I have 2 switch groups.
2 SGE2010's with VLAN's defined as 10,20 and 30
Vlan 10 is the management VLAN, and it uplinks to our border router.
Vlan 20 is the workstation VLAN, and all workstations point to the switch as their default GW
Vlan 30 is the ip phone VLAN, and all phones use this as their gateway.
I would like to put a LAG between said switches, we have some servers on the ip phone switch that need to be accessed by the workstation clients, and the single 100mb link through the router is probably not going to be enough.
As I understand it, because the switches have different networks on them, a simple lag will not work. I did create a lag, and assign ip addresses to each side, however in that mode, it doesn't appear I can block vlan 10 from transiting the LAG, and with out that block I will end up with a logical loop, and spanning-tree will block one of the uplinks, or the LAG itself.
I have attached an image with a diagram of our current set up.
Any help/advice would be much appreciated.
Hi John, the vlan 1 isn't relevant. I think I goofed making the picture is all.

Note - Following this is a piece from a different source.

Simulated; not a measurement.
{"formula": "RbBaSb", "space_group": "P6_3/mmc", "property": "effective masses", "method": {"name": "r²SCAN+rVV10 without spin–orbit coupling or phonons, as the bare bands' conductivity masses, averaged over each edge's carriers at 300 K", "program": "The DFT code and BoltzTraP2 26.3.1", "known_error": "In our tests against HSE06 with spin–orbit coupling, r²SCAN's mean masses were 8% off for the electrons of 12 semiconductors and 13% off for the holes of nine, which were mostly too light."}, "notes": ["A carrier's mass is the harmonic mean over directions.", "The distance to the next band is the least at one k-point, among the states within 0.1 eV of the edge.", "Spin–orbit coupling on its heavy atoms can change the masses markedly.", "The remaining notes are on the crystal's structure and ground state.", "Without spin–orbit coupling, a narrow gap in r²SCAN+rVV10 of a compound of Sb, Te, Hg or Tl can be too wide as well as too narrow."], "structure": {"cell": {"a": 6.07, "c": 7.444}, "sites": [["Rb", "2a", 0, 0, 0], ["Ba", "2c", "1/3", "2/3", 0.25], ["Sb", "2d", "1/3", "2/3", 0.75]], "relaxed_in": "r²SCAN+rVV10", "starting_structure": "a calculated one from the Alexandria database"}, "values": {"electron_mass_mₑ": 0.32, "electron_masses_by_direction_mₑ": {"in the ab plane": 0.41, "along c": 0.22}, "electron_density_of_states_mass_mₑ": 0.51, "effective_density_of_conduction_states_at_300_K_per_cm3": 9.1e+18, "conduction_bottom_at": "K", "distance_to_the_next_conduction_band_eV": 0.28, "hole_mass_mₑ": 0.23, "hole_masses_by_direction_mₑ": {"in the ab plane": 0.4, "along c": 0.12}, "hole_density_of_states_mass_mₑ": 0.25, "effective_density_of_valence_states_at_300_K_per_cm3": 3.1e+18, "valence_top_at": "Γ", "distance_to_the_next_valence_band_eV": 1.06}, "ground_state": {"method": "r²SCAN+rVV10", "program": "dft", "energy_above_hull_meV_per_atom": 0, "magnetic_order": "none"}, "run_times": {"this_property": ["r²SCAN+rVV10 single point with band energies, 4 runs (6 atoms, 5×5×5 k-mesh): from 17 s (bands at 82 k-points) to 21 s (bands at 81 k-points) on 4 vCPUs (Intel Xeon), summing to 75 s.", "r²SCAN+rVV10 single point with band energies, 2 runs (6 atoms, 5×5×5 k-mesh, bands at 320 k-points): 9 to 14 s each on 16 vCPUs (Intel Xeon).", "BoltzTraP2, band interpolation and Boltzmann transport (6 atoms, 3 bands, 244 irreducible k-points): 12 s on 4 vCPUs (AMD EPYC).", "Together these used 12 vCPU-minutes."]}}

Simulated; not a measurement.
{"formula": "Sr8AsP5", "space_group": "I-4", "property": "band gap", "method": {"name": "HSE06, without phonons or spin–orbit coupling", "program": "dft", "known_error": "In our tests HSE06 closed several narrow gaps, of up to 0.3 eV, and an optical one of 0.75 eV. A zero can also be false where the real crystal has a lower symmetry."}, "values": {"band_gap_eV": 0.0}, "structure": {"cell": {"a": 9.256, "c": 9.233}, "sites": [["Sr", "8g", 0.0693, 0.1821, 0.3073], ["Sr", "8g", 0.0709, 0.3233, 0.944], ["As", "2a", 0, 0, 0], ["P", "2c", 0, 0.5, 0.25], ["P", "8g", 0.1256, 0.2505, 0.6257]], "relaxed_in": "r²SCAN+rVV10", "starting_structure": "a calculated one from the Alexandria database"}, "ground_state": {"method": "r²SCAN+rVV10", "program": "dft", "energy_above_hull_meV_per_atom": 57, "band_gap_eV": 0.0, "magnetic_order": "none"}, "notes_on_the_results": {"notes": ["The remaining notes are on the crystal's structure and ground state.", "The ground state's Fermi level lies about 0.5 eV below a gap of about 2.0 eV, with 2 holes between them for every 14 atoms."]}, "run_times": {"this_property": ["HSE06 single point with band energies (14 atoms, 32 k-points, bands at 4 k-points): 35 s on 16 vCPUs (AMD EPYC)."]}}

But the same thing applies, there is vlan 10, 20, 30.
Vlan 10 link is 10u and 20t and the other link is 10u, 30t.
The trick is not putting all of the vlans on all the links and the mstp should separate it from there.

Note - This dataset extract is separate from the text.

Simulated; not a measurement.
{"formula": "MgIn3Ga", "space_group": "P-1", "property": "electric field gradients and quadrupole couplings", "method": {"name": "r²SCAN", "program": "dft", "known_error": "In our tests on 74 crystals, 83 quadrupole couplings of various elements lay typically 10% from the measured ones, and within 25% four times in five, though small ones can be far off."}, "notes": ["The gradients are for atoms at rest. Vzz is the tensor's principal value of largest size. A coupling is the size of eQVzz/h, for the isotope's tabulated quadrupole moment Q (Stone, IAEA, INDC(NDS)-0833, 2021). A site's number counts its element's sites in the structure's order.", "Spin–orbit coupling is left out, which can move the gradients at and beside In. In our tests it moved some heavy elements' by next to nothing, and Bi's in Bi₂Se₃ by over half.", "The remaining notes are on the crystal's structure and ground state.", "The crystal's structure is within 0.1 Å of space group C2/m."], "caution": "Some of these results are doubtful; see the notes after them.", "structure": {"cell": {"a": 4.257, "b": 6.1, "c": 9.246, "alpha": 89.47, "beta": 76.94, "gamma": 90.16}, "sites": [["Mg", "2i", 0.0986, -0.0047, 0.3006], ["In", "2i", 0.112, 0.508, 0.2764], ["In", "2i", 0.2852, 0.2356, 0.9275], ["In", "2i", 0.4939, 0.7483, 0.5132], ["Ga", "2i", 0.3231, 0.7598, 0.8546]], "relaxed_in": "r²SCAN", "starting_structure": "a calculated one from the Alexandria database"}, "values": {"sites": {"Mg": {"Vzz_1e21_V_per_m2": 0.49, "asymmetry": 0.87, "isotope": "25Mg", "quadrupole_coupling_size_MHz": 2.36, "highest_NQR_line_MHz": 0.638}, "In1": {"Vzz_1e21_V_per_m2": 8.19, "asymmetry": 0.85, "isotope": "115In", "quadrupole_coupling_size_MHz": 153, "highest_NQR_line_MHz": 23.9}, "In2": {"Vzz_1e21_V_per_m2": 3.67, "asymmetry": 0.36, "isotope": "115In", "quadrupole_coupling_size_MHz": 68.5, "highest_NQR_line_MHz": 11.3}, "In3": {"Vzz_1e21_V_per_m2": -2.73, "asymmetry": 0.24, "isotope": "115In", "quadrupole_coupling_size_MHz": 51.0, "highest_NQR_line_MHz": 8.46}, "Ga": {"Vzz_1e21_V_per_m2": -2.42, "asymmetry": 0.44, "Vzz_axis": "along a", "isotope": "69Ga", "quadrupole_coupling_size_MHz": 10.0, "highest_NQR_line_MHz": 5.16}}}, "ground_state": {"method": "r²SCAN", "program": "dft", "energy_above_hull_meV_per_atom": 59, "magnetic_order": "none"}, "notes_on_the_results": {"notes": ["By Löwdin's projections, Ga's p orbital along the axis of Vzz holds 0.82 electrons, and the two across it 0.74 each on average. These counts move charge from anions to cations, so they compare only between sites with like neighbours, and to about 0.03 electron. In our tests an imbalance of under 0.2 electron followed the gradient poorly.", "At Mg, In1, In2 and In3, a coarser mesh of k-points may change the gradient by up to a quarter, or by 0.04 × 10²¹ V/m² where it is small.", "Where the asymmetry is near 1, Vzz's sign and axis say little.", "The remaining notes are on the crystal's structure and ground state.", "The crystal's relaxation moved far from the starting structure."]}, "run_times": {"this_property": ["r²SCAN single point with electric field gradients, 2 runs (10 atoms): 39 s (864 k-points) and 71 s (1,792 k-points) on 16 vCPUs (AMD EPYC).", "r²SCAN single point (10 atoms, 420 k-points): 26 s on 16 vCPUs (AMD EPYC).", "Together these used 36 vCPU-minutes."]}}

John, the original 802.1q standard specifies there is only global spanning tree regardless of the vlan membership. That is why you're running in to problems. Cisco developed PVST to run over ISL trunks. MSTP was originally defined as 802.1S which is a combination of 802.1q + RSTP. The 802.1s was later ammended to become a part of the 802.1q.
The person is incorrect as they quote "since spanning tree is construct per vlan." They are incorrect because you have to define spanning tree properties to allow spanning tree per vlan. The small business switches do not support Cisco proprietary PVST or PVST+. However, the SB switches support MSTP which is an IEEE standard.
How the MSTP works is you have what is called Instance, which is each spanning tree construct. Then you have region, the SB switches support only 1 region. The region maintains the instances. Essentially how it works, you enable the MSTP globally. You then specify the instance. As example, vlan 1 is instance 1. Vlan 2 is instance 2. This will allow you to run 2 physical wire between the switches on different vlan without looping. If you use classic STP or RSTP, the lower cost path will go to block/discard state which is working as intended.